PyParis took place in the Pôle Universitaire Léonard de Vinci in the business district La Défense. The place usually hosts an Institute of Internet and Multimedia, an engineering school, and a research centre, and thus offered the right scale and atmosphere. For two days, it hosted PyParis which was booked out with around 300 people and therefore promised an intense exchange of ideas, knowledge and business cards.
The conference opening highlighted the increased importance of stable and predictable programming language ecosystems. Both the event itself and several Python-related organisations appear to have a growing number of sponsors to whom a healthy ecosystem with tools, projects and services is important. This was pointed out in the opening and in the first keynote alike. Among them is NumFocus, a non-profit dedicated to high-level languages in science, and of course the Python Software Foundation.
The keynote, delivered by Silvain Corlay whose roots are in University Paris VI and Columbia University, pointed out the need to get more actively and early involved in open source software development to reap the multiplier benefits. Many relevant projects now form the backbone of scientific computing and offer a common infrastructure, although more collaboration between similar languages (R, Python, Julia) is still necessary. The second keynote, given with a large portion of French Catalan humour by Ludovic Gasc, asked the rhetoric question whether Python is still production-ready, considering that it almost dates back to the half-time of COBOL history. Among his slides was one which contributed a useful definition: A production service is one which makes you receive calls if it goes down. Among the more serious remarks were the ones about avoiding over-engineering, focusing on the right scale (not everybody needs Google scale which inevitably comes with Google complexity), and listening to future users instead of following technology trends.
An interesting talk was given by Alexandre Abadie about Python for the Internet of Things, evolving around software interfaces to the two protocols CoAP and MQTT and their support for restricted devices on top of Riot OS. Thanks to a question from the audience, the motivation for not using Micropython due to certain hardware-agnostic features were made clear by the speaker.
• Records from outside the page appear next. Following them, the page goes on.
Computed values

Q: What does r2SCAN give for Cs1 Na2 O4 Ta1 (space group P3_121)?
A: The density is 4.79 g/cm^3, the energy above the lowest-energy combination of other phases is 48 meV per atom and the crystal binding energy relative to isolated atoms is 5.21 eV/atom.

Task: estimate the r2SCAN+rVV10 result for Cl2 Pb1 (space group Fm-3m).
Answer: density 5.48 g/cm^3, energy above the lowest-energy combination of other phases 34 meV per atom and crystal binding energy relative to isolated atoms 3.34 eV/atom
Measurements on Cl2 Pb1 (Pnma) find a density of 5.85 g/cm³ (293 K) and a cohesive energy of 191.2 kcal/mol, or 2.764 eV per atom.

Task: estimate the r2SCAN result for monoclinic Y2O3 (space group C2/m).
Answer: density 5.45 g/cm^3, energy above the lowest-energy combination of other phases 34 meV per atom and crystal binding energy relative to isolated atoms 7.19 eV/atom
Measurements on it find a density of 5.43 g/cm³ (monoclinic). Measurements on Y2O3 (Ia-3) find a cohesive energy of 7.257 eV per atom (heats of formation).

Q: What does r2SCAN give for Nb13 Pt3 (space group Fm-3)?
A: The density is 10.60 g/cm^3, the energy above the lowest-energy combination of other phases is -28 meV per atom, the crystal binding energy relative to isolated atoms is 6.66 eV/atom and the N(EF) is 0.80 per eV per atom.

Q: What does r2SCAN+rVV10 give for Ar1 As2 (space group P6_3/mmc)?
A: The density is 3.54 g/cm^3, the energy above the lowest-energy combination of other phases is 25 meV per atom and the crystal binding energy relative to isolated atoms is 2.05 eV/atom.

Q: What does r2SCAN give for B4 Mo1 Ti2 (space group Imm2)?
A: The density is 5.86 g/cm^3, the energy above the lowest-energy combination of other phases is 13 meV per atom, the crystal binding energy relative to isolated atoms is 6.62 eV/atom and the N(EF) is 0.09 per eV per atom.

Q: What does r2SCAN give for B10 Mg3 Rh2 (space group Cmmm)?
A: The density is 4.49 g/cm^3, the crystal binding energy relative to isolated atoms is 5.38 eV/atom and the N(EF) is 0.051 per eV per atom.

Task: estimate the r2SCAN result for tetradymite-type Sb2Te2S.
Answer: density 5.65 g/cm^3, energy above the lowest-energy combination of other phases 4 meV per atom and crystal binding energy relative to isolated atoms 2.70 eV/atom

Task: estimate the r2SCAN result for Cs1 O2 Sb1 (space group C2/c).
Answer: density 4.94 g/cm^3, energy above the lowest-energy combination of other phases -59 meV per atom and crystal binding energy relative to isolated atoms 3.84 eV/atom

Task: estimate the r2SCAN result for Sc1 Sn4 (space group Cmcm).
Answer: density 6.79 g/cm^3, crystal binding energy relative to isolated atoms 3.63 eV/atom and N(EF) 0.542 per eV per atom

Task: estimate the r2SCAN result for H2 Li1 O4 P1 (space group Pna2_1).
Answer: density 2.12 g/cm^3, energy above the lowest-energy combination of other phases -17 meV per atom and crystal binding energy relative to isolated atoms 4.58 eV/atom
In experiments on H2 Li1 O4 P1 (Pna21), the density is 2.03 g/cm³.

Q: What does PBE give for N1 O3 Pa2 (space group P-4m2)?
A: The density is 10.81 g/cm^3, the energy above the lowest-energy combination of other phases is -100 meV per atom, the crystal binding energy relative to isolated atoms is 7.92 eV/atom and the N(EF) is 0.69 per eV per atom.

Another talk on topic for the Service Prototyping Lab has been on using the AsyncIO module for microservice development, presented by Joir-dan Gumbs who flew in from San Francisco. Some of the sample code shown referred quite explicitly to OpenWhisk actions which means that this code is useful for certain Function-as-a-Service implementations. Microservices and FaaS were also prominently featured in other talks such as the ones by Benjamin Talmard on serverless architectures in Python with Azure Functions and by Harjinder Mistry on cloud-native applications. A promising talk on RESTful hypermedia APIs, alas, had to be cancelled due to health reasons.
From the education perspective, the second day keynote Nicholas Tollervey from the UK about Python in education was extremely bright. It focused on cheering up school kids with simple-to-program devices such as the BBC micro:bit and related gadgets, including a radio-controlled robot with speech synthesis, which cherish creativity over strictly business software engineering methodologies, with remembrances to the Acorn times.
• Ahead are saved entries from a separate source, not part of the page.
DFT results

At the vdW-DF level, the monoclinic PtNi6Zn2 (100) surface in No. 12 (15.1 Å film) shows a work function of 3.86 eV.

According to AM05, the (11-20) surface of PdNiCu2 in R-3m (6.5 Å film) has a work function of 4.31 eV.

At the HSE level, the orthorhombic ZrMnP (010) surface in No. 62 (7.2 Å film) (remark: doubtful) shows a work function of 3.89 eV.

At the LDA level, the alpha2-Ti3Al (10-10) surface (14.8 Å film) shows a work function of 3.41 eV.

Computed values

famatinite Cu3SbS4 (I-42m) / r2SCAN / bulk modulus 77 GPa
CaMn2Cu3P3 (Amm2) / r2SCAN / net moment 0.00 μB/atom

From a pure programming point of view, Burkhard Kloss offered a nice overview about profiling and performance tuning, including the important statement that no performance optimisation should be done without answering the question of how fast is fast enough for a certain context. Nevertheless, software speed is losing importance to the speed in time to market, which means that future software evaluations should consider fitness for rapid prototyping as similarly important metric.
In addition to the many talks in up to four parallel tracks, several 90-minute tutorials were offered, including ours on a Pythonic perspective on ‘serverless’ computing, or function-as-a-service offerings. In the first part, it presented the broader view on what exists and how Python support (especially versions 2 and 3 of the language) evolved in the commercial and open source runtimes, and gave hands-on opportunities with some of the software available, although evidently none of it seems to be tuned for zero-configuration use in such educational scenarios. In the second part, our own creations (Lambada, Snafu) were presented which obviously cover this need. The participants were highly motivated and, according to the feedback received, appreciated the objective and practical introduction into the topic.
As part of our quality commitment, we make both the tutorial slides and the transcript of commands for reproducible learning experience available online on our publications page.
Overall, PyParis was a great conference, despite Paris being in hard to navigate shape due to infrastructural constructions and intense security theatre. We look forward to local events such as the next Swiss Python Summit in early 2018 and other events dedicated to programming and application software engineering. Cloud computing is still hard to get right from the application engineering and provisioning perspective, and we work hard to overcome the limitations.